When Prime Minister Lee Hsien Loong unveiled the Sustainable Singapore Blueprint two years ago, he declared the Government's intention for Singapore to go "car-lite".
The $1.5 billion 15-year plan aims to have the country reduce its reliance on the car and move towards more sustainable modes of transportation.
Transport Minister Khaw Boon Wan echoed the call in Parliament last week, prophesying that the car would "go the way of the horse carriage" in the next 15 to 25 years.
Mr Khaw's pronouncement seems ambitious, given that there are nearly a million vehicles on the roads now and that private vehicles account for more than a third of transport modes - 37 per cent.
Despite Singapore's land constraints, roads make up 12 per cent of its land area, almost rivalling housing at 14 per cent. But as Mr Lee said, "we have to rely less on cars on the road, because we can't keep building roads".
The Ministry of Transport (MOT) has thus adopted a three-pronged strategy for Singapore to go car-lite.
First, it is beefing up public transport options. The bus industry will be gradually restructured to increase competition and boost standards, while the existing fleet is being increased by about a third.
Meanwhile, the rail network will be doubled to 360km by 2030.
The aim is to have 75 per cent of trips made by public transport by 2030, and 85 per cent by 2050.
Second, MOT is also starting to provide alternative modes of transport - for instance, under the National Cycling Plan, 700km of cycling paths will be built by 2030, up from about 350km now. Bicycles and mobility devices such as e-scooters will soon be allowed on footpaths and shared paths as well, in a move to boost their usage.
Finally, the Government is trying to curb the growth of private cars.
Observers say this three-pronged approach is a good start. Transport expert Gabe Klein feels Singapore has already done most of the heavy lifting in its car-lite journey.
"You've made these great investments in transit," said the former transportation commissioner for Chicago and Washington DC, who was in Singapore recently for a workshop on sustainable transport.
"Some of the heavy lifts to be car-lite, you've already made. It's the lighter lifts which you haven't, which sometimes culturally can be harder to make."
CURBING THE CAR
One of these cultural shifts is recognising that the streets should no longer be the domain of the car, said Mr Klein.

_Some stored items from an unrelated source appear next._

Simulation summary

Formula, Case, Theory, Remark, Result
gas-phase dissociation Si(OMe)3(OiPr) → Si(OMe)2(OiPr) + OCH3, -, PBE0-D3(BJ)//ωB97X-D3(BJ), not checked against measurements, D_0 5.02 eV
"freestanding (0001)-oriented α-Al₂O₃ (corundum structure, R-3c) film 8 cation layers thick", "indexing cell 4.8 Å × 4.8 Å × 13.0 Å, H₂O uptake of 3 per 20 Å² per side", one-shot HSE06 on r2SCAN+rVV10 orbitals and geometries, not checked against measurements; the lowest empty level may be a vacuum state; sensitive to the arrangement of H; the k-mesh can miss a band edge, "depth of the conduction band minimum below the vacuum level, averaged over both faces 0.65 eV; calculated VBM–CBM gap (counting any surface states) 5.69 eV"
gaseous Ga(NMe2)(OH)2, -, PBE0-D3(BJ), -, Ga-N bond length (central atom to ligand) 1.795 angstrom; Ga-O bond length (central atom to ligand) 1.777 angstrom; q_IAO of the central Ga 1.19 e; Q_Bader of the central Ga 1.80 e
"clean strained Si(001)-(2×1), ε_∥ = +3.0%", "reaction GeH4(g) → GeH3* + H* (dissociative adsorption) at the two atoms of one dimer (bare Si and bare Si), in-plane supercell area 2.51 nm²", transition-state theory on HSE06-D3(BJ)//r2SCAN+rVV10, r2SCAN+rVV10 missed its lab check on barriers, "log k (base 10, s⁻¹) referenced to the adsorbed state, T = 800 °C 10.8; log k (base 10, s⁻¹) referenced to the adsorbed state, T = 1000 °C 11.0"
dissociation of adsorbed BHOC(CH₃)(CHC(CH₃)(O)) into adsorbed BOC(CH₃)(CHC(CH₃)(O)) and an adsorbed H atom on the (111) surface of Cu, -, harmonic transition-state theory on rev-vdW-DF2, this method missed its lab check on barriers, log10(k_f/s⁻¹) at 200 °C 10.0; log10(k_f/s⁻¹) at 300 °C 10.6; log10(k_f/s⁻¹) at 400 °C 11.1; log10 of the backward rate constant in site⁻¹ s⁻¹ at 300 °C and unit coverages 10.2
(111) slab in vacuum with 5 cation layers cleaved from bulk cubic HfO₂ (space group P-43m), "at -6% biaxial strain, bare, held to its symmetry", r2SCAN+rVV10, not checked against measurements, "bulk in-plane stress parallel to the 6.73 Å cell axis at the film's strain (negative if compressive) -9.74 GPa; bulk stress σ_yy at the same strain (y in-plane and perpendicular to the 6.73 Å cell edge, tension positive) -9.78 GPa; abs(σ_xy) of the bulk at equal strain (x ∥ 6.73 Å cell edge, xy = film plane) 0.04 GPa"
amorphous Ga-Zn oxide (Ga:Zn = 1:1), "O atom (neighbours Ga at 1.82 Å (which has 4 O), Ga at 1.83 Å (3 O), Zn at 2.19 Å (4 O); 1.87 Å from the defect) at an O vacancy holding one H (charge 0; as H on metal; the missing O was bonded to 1 Ga and 2 Zn; nearest metals Zn at 1.5 Å, Zn at 2.1 Å, Ga at 2.7 Å, Ga at 3.0 Å and Ga at 3.4 Å)", DFT-r2SCAN, a learned potential made the glass; this form is never the stable one in HSE06, l = 0 component of the spin population in the atom's PAW augmentation sphere 0.005 electrons; l = 1 projected spin population in the atom's PAW augmentation sphere 0.064 electrons
amorphous TiO₂ surface bearing 4.1 OH groups per nm², "reaction O-H* + Ru(tmm)(CO)3 → O-Ru(CO)3(tmm·H)* (Ru(tmm)(CO)3 = tricarbonyl(trimethylenemethane)ruthenium) at a full inhibitor layer of pyridine (bound by pyridine + H* → C5H6N*; 1.4 per nm²), 1.46 nm² surface unit cell, gas-phase pressure of 10 Pa", transition-state theory on rev-vdW-DF2//r2SCAN+rVV10, not checked against measurements; a higher saddle may lie on the way; an unconfirmed saddle; one patch of a glass that a learned potential made; the reference layer relaxed to a lower form; with estimated vibrations, "Arrhenius E_a of the reaction from the adsorbed state at 250 °C 0.99 eV; log10 k_fwd (k_fwd in s⁻¹, adsorbed reactant) at 250 °C 3.8; log10(k_rev/s⁻¹) at 250 °C 7.2; log10 of the site-normalised forward rate (s⁻¹) at 250 °C, reverse step neglected -4.8"
an isolated pair of neutral Nb and Au atoms, "lowest electronic state found, relative to the separate atoms", scalar-relativistic LDA, not checked against measurements, interaction energy at a separation of 0.35 Å 10817.3 eV; interaction energy at a separation of 0.4 Å 7434.8 eV; interaction energy at a separation of 0.45 Å 5188.6 eV; interaction energy at a separation of 0.5 Å 3683.4 eV; interaction energy at a separation of 0.6 Å 2000.0 eV; interaction energy at a separation of 0.7 Å 1160.8 eV
"MoO₂Br₂ + SiHCl₃ → MoO₂(SiCl₃)Br + HBr (silylation, gas phase)", -, PW6B95-D3(BJ)//ωB97X-D3(BJ), not checked against measurements, H(TS) − H(separated reactants) at 298 K on the singlet (S = 0) surface 166.3 kJ/mol
NBN(a) → BN(a) + N(a) on the Mo(321) facet, -, r2SCAN+rVV10//rev-vdW-DF2, not checked against measurements, "reaction energy relative to isolated adsorbed species, without coadsorbate interactions -0.20 eV"
cubic BAs, "Alᵢ, +1 charge state, 1 × 10²⁰ defects per cm³, excluding phonon scattering by free carriers", HSE06 (partly with r2SCAN force constants) + T-matrix and Boltzmann transport, "the same calculation in r2SCAN missed its lab check on dopants that give free carriers; rough, as its electronic state depends on the k-points; the force constants are rough", "lattice thermal conductivity (T = 300 K, boundary mean free path Λ_b = 20 nm) 16.0 W m⁻¹ K⁻¹; lattice thermal conductivity (T = 300 K, boundary mean free path Λ_b = 100 nm) 35.6 W m⁻¹ K⁻¹; lattice thermal conductivity (T = 300 K, boundary mean free path Λ_b = 1000 nm) 66.4 W m⁻¹ K⁻¹"
tetragonal (P42/nmc) HfO2 with Ce on 12.5% of the cation sites, "clamped to the polar phase's (111) plane at -2% biaxial strain, in its own lowest orientation, one quasi-random Hf28Ce4O64 cell", DFT-PBEsol, "not checked against measurements; the tetragonal cell is distorted, and is tetragonal only on average", shortest pseudocubic lattice parameter 5.133 angstrom; intermediate pseudo-cubic cell parameter 5.141 angstrom; maximum pseudocubic lattice parameter 5.260 angstrom
surface reaction Ta(CH₃CH(CH₂)CH₃)(CH₃)₃Cl(ads) + H(ads) → Ta(CH₃)₃Cl(ads) + CH₃CH(CH₃)CH₃(ads) on aluminum-terminated Al₃Ta(110), -, harmonic transition-state theory on optB88-vdW//rev-vdW-DF2, the same calculation in rev-vdW-DF2 missed its lab check on barriers; a lower minimum lies just before the saddle, "lg(k_f/s⁻¹) at 200 °C, site-normalised, unit coverages 6.0; lg(k_f/s⁻¹) at 300 °C, site-normalised, unit coverages 7.3; lg(k_f/s⁻¹) at 400 °C, site-normalised, unit coverages 8.1"
aqueous cleavage of the B-O bond of [B(OH)2F-OSiH3]⁻ (a cluster model of borosilicate glass) by water, "3 further explicit waters, in pure water, dissociative path", r2SCAN-D4/SMD//B3LYP-D4, this method missed its lab check; the change with temperature is unreliable, log10 of the reaction rate per bond in 1/s from the Eyring equation for pure water at 80 °C 4.3; log10 of the reaction rate per bond in 1/s from the Eyring equation for pure water at 160 °C 4.4
F_O in amorphous In-Ga-Zn-O (In:Ga:Zn = 1:3:6), "O site with d(O–Ga) = 1.93 Å and d(O–Zn) = 1.96, 1.99, 2.05 Å in the defect-free cell, ε_F at CBM, μ = ½E(F₂) and ½E(O₂)", DD-PBE0, a learned potential made the glass; not checked against measurements; one site in one model, energy of formation for charge state +1 -0.05 eV; energy of formation for charge state -1 0.86 eV
"amorphous Si₂N₂O slab bearing 1.7 NH₂, 3.4 OH and 3.4 NH per square nanometer of surface", "band of the O-H stretch of OH bonded to Si (the higher in wavenumber of 2 such; one mode per cell), 1.2 nm² per periodic cell", DFT-PBEsol, "one small patch, and a learned potential made the glass", mean internuclear distance r of the bonds taking part in the stretch 0.973 angstrom
"aqueous conversion of [MoO2F(OH)3]³⁻ (distorted octahedral, doublet) to [MoO3F(OH)]³⁻ (trigonal bipyramidal, doublet)", stoichiometry completed with H₂O(l), LC-ωPBE-D3(BJ)/SMD//B3LYP-D4 with no outer waters, not checked against measurements, standard Gibbs free energy change at 25 °C 18.7 kJ/mol
an O vacancy in amorphous In-Ga-Zn oxide (In:Ga:Zn = 1:1:2), "mean over sites, Fermi level at the conduction band minimum, against ½O2", HISS, a learned potential made the glass; not checked against measurements, energy of formation for charge state +2 4.68 eV
CH3CH2OH adsorbed on Ir(111) precovered with 11.6 F per nm², 1.03 nm² cell, rev-vdW-DF2, -, sum of net atomic Bader charges over the adsorbate 0.36 e; ΔΦ_ads -1.27 eV; highest-frequency harmonic mode of the adsorbate 3061 1/cm
cubic SrTiO₃, Ni(Sr), DFT-HSE06, -, "shortest Ni–O separation, defect charge +2 1.75 angstrom; off-center displacement of Ni (charge state +2) 1.18 angstrom; shortest Ni–O separation, defect charge +1 1.92 angstrom; off-center displacement of Ni (charge state +1) 1.10 angstrom; shortest Ni–O separation, defect charge 0 1.93 angstrom; off-center displacement of Ni (charge state 0) 1.18 angstrom"
an isolated pair of neutral Be and Co atoms, "lowest electronic state found, relative to the separate atoms", scalar-relativistic Hartree-Fock, not checked against measurements, interaction energy at a separation of 0.35 Å 626.0 eV; interaction energy at a separation of 0.4 Å 444.3 eV; interaction energy at a separation of 0.45 Å 326.0 eV; interaction energy at a separation of 0.5 Å 244.0 eV; interaction energy at a separation of 0.6 Å 139.1 eV; interaction energy at a separation of 0.7 Å 80.40 eV
gas-phase reaction BH2(OH) → BH2 + OH, -, r2SCAN-D4//PBE0-D3(BJ), not checked against measurements, bond dissociation enthalpy at 298 K 612.7 kJ/mol
O-covered NiSi₂(111) surface with Si termination (atomic O adlayer), slab cell with a surface area of 1.15 nm², optB88-vdW//rev-vdW-DF2, not checked against measurements, "E_f per adsorbate at 0.9 nm⁻² (average, referenced to O₂(g)) -2.61 eV"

Indeed, urban development and mobility experts reckon that private cars and their role as status symbols are steadily becoming an anachronism in developed and increasingly crowded cities.
Cars sit idle for 95 per cent of the time, taking up precious space, said Professor Carlo Ratti, the director of the SENSEable City Lab at the Massachusetts Institute of Technology (MIT). He told The Straits Times that an MIT study showed Singapore's mobility needs could be met with a third of its existing vehicles.
Singapore has been trying to curb car ownership and usage since the 1960s, when it started levying high taxes on cars. The Electronic Road Pricing congestion charging scheme - which began in 1975 as the area licensing scheme - has also ensured that roads here are not choked with cars, unlike those in many neighbouring countries.
The vehicle quota system, which was started in 1990, requires car owners to obtain a Certificate of Entitlement (COE). It controls the vehicle population by regulating the number of certificates.
At the moment, the COE growth rate is set at 0.25 per cent per annum until January 2018. The Government has said it has plans to bring this down to zero.
TAKING BACK THE ROAD
Stiff caps on vehicle numbers are the way forward, but the Government should also incrementally reduce the amount of road space available. Many countries, including South Korea, have done this. In 2003, Seoul tore down a highway to uncover the Cheonggyecheon river and create an urban park.
At the same time, the city increased parking fees, toughened laws on illegal parking and boosted the capacity of public transport.